▸ WHAT YOU ARE ASKED TO DO:
According to the abstract on the LACITO Archive, in what format are all archived text materials coded?

+++ EXTRACT PROVIDED

A Linguistic Archive on the Web

Michel Jacobson and Boyd Michailovsky
LACITO/CNRS
7 rue Guy Môquet
94800 Villejuif, France.

jacobson@idf.ext.jussieu.fr
boydm@vjf.cnrs.fr
 

Abstract

The LACITO Archive contains sound recordings of connected speech in little-known languages with associated annotation (transcriptions, glosses, translations), including time-alignment data linking the annotation segment by segment to the recordings. When a document is browsed or queried, simultaneous access is provided to the recorded sound.

The fundamental technical options adopted in designing the archive are the use of standard XML and XML tools, Unicode, and standard browsers. All archived text materials are coded in XML, conformant to a DTD. Views on the documents when they are browsed or queried are defined by XSLT stylesheets, which select and format material from the text database and return it to clients running standard web browsers.

All software developed for the archive is open-source. We present three aspects of the archive here: (1) the document data structure, defined by a DTD, (2) the use of XSLT as a query language, and (3) the client-server architecture, including the software which permits the client browser to access the sound resource.

++++++
+++ DATA FOR REVIEW

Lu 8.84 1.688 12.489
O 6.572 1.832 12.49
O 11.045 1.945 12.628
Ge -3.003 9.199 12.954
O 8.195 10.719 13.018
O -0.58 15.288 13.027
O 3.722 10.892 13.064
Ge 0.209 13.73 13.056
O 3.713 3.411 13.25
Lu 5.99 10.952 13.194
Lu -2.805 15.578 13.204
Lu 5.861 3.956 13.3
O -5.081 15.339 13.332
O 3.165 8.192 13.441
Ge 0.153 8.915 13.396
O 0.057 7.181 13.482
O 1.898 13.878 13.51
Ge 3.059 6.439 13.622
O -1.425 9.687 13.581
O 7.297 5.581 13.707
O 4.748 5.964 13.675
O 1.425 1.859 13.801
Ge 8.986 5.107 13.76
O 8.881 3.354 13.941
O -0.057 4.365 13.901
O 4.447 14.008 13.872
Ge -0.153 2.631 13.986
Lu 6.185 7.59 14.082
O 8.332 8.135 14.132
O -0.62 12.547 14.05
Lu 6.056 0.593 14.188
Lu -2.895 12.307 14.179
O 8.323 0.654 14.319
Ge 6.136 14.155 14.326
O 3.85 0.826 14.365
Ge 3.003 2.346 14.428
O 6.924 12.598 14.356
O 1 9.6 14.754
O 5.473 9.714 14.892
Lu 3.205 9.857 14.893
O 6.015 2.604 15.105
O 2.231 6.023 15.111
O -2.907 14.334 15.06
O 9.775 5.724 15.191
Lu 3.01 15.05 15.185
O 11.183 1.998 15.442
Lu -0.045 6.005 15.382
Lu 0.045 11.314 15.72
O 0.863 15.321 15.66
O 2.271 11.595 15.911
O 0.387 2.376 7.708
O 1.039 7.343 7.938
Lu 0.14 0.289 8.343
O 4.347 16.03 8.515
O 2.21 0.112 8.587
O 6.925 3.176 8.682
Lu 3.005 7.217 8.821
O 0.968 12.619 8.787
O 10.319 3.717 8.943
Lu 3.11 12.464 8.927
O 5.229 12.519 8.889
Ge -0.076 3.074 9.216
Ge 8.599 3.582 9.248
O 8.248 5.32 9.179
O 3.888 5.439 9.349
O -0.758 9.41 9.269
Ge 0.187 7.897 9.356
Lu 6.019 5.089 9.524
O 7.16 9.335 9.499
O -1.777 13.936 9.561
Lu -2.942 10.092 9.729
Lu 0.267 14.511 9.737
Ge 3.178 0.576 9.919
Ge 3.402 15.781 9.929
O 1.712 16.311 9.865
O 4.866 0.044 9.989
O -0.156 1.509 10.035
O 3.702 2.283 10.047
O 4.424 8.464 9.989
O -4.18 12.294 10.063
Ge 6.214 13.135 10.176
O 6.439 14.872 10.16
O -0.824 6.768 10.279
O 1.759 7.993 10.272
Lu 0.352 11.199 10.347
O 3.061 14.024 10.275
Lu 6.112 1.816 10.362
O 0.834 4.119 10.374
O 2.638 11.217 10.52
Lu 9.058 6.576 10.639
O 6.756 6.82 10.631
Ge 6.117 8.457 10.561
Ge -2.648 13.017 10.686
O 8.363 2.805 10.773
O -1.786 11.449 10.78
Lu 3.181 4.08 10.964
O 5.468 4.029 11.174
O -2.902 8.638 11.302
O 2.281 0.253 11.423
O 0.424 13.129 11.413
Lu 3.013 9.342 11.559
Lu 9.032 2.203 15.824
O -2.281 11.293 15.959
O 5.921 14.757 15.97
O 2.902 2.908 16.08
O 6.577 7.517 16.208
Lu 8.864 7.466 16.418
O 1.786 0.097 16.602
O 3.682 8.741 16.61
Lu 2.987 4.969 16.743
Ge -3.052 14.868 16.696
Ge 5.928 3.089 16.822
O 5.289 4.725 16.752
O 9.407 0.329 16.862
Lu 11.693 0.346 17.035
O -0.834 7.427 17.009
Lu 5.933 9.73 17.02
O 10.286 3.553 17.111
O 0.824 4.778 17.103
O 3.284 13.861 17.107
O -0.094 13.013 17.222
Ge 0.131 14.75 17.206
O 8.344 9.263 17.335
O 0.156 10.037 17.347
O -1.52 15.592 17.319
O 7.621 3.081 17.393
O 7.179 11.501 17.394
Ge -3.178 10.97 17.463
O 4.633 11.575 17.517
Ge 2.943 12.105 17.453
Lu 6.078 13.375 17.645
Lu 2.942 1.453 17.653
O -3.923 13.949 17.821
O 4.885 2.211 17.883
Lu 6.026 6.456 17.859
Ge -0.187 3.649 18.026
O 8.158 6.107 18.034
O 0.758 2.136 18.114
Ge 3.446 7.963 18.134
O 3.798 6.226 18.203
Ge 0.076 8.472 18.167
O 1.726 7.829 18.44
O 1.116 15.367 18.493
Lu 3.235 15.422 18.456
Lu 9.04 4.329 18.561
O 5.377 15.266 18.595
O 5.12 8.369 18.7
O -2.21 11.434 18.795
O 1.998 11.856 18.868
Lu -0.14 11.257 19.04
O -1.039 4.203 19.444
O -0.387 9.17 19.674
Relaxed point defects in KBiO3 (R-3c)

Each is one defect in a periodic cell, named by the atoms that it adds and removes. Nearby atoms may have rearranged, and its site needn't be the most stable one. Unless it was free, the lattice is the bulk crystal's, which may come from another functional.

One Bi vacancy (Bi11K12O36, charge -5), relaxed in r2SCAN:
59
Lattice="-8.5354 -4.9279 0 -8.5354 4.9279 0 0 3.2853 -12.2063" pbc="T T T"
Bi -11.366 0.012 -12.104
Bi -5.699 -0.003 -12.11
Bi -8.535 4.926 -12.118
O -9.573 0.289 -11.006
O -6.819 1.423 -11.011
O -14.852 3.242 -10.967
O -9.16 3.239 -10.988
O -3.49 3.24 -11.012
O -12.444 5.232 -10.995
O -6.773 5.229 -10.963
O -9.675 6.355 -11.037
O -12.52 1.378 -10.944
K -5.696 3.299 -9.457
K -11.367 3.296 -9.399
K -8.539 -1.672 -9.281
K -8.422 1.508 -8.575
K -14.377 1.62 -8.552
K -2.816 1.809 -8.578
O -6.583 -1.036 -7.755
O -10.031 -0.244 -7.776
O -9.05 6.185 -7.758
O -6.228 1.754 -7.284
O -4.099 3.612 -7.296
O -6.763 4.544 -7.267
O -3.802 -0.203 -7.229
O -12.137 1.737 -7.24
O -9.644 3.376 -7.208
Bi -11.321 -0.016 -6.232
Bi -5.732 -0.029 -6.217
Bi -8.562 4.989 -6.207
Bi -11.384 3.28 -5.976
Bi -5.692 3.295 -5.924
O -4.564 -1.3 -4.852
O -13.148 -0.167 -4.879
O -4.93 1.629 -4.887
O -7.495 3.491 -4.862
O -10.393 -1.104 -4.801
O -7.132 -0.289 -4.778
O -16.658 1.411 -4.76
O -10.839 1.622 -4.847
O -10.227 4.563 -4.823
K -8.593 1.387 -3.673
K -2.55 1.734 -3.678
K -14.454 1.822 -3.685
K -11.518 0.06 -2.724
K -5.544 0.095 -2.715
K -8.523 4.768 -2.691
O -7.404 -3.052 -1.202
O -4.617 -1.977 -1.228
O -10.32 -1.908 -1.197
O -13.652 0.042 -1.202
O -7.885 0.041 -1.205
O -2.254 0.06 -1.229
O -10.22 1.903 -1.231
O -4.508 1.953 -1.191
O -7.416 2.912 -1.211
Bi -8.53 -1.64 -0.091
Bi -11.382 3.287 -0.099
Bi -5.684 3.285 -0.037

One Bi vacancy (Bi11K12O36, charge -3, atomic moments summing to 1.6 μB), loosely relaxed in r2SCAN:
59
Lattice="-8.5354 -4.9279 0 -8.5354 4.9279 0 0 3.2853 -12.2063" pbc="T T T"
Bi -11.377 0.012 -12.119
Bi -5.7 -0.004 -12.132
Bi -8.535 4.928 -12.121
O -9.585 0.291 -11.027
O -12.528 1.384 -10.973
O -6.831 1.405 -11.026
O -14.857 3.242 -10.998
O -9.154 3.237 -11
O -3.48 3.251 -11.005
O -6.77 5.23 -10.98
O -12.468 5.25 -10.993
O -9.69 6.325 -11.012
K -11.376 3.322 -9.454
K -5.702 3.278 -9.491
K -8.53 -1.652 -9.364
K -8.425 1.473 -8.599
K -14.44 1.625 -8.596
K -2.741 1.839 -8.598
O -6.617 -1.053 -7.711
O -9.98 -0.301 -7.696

++++++

▸ THE COMPLETED TASK:
XML, conformant to a DTD.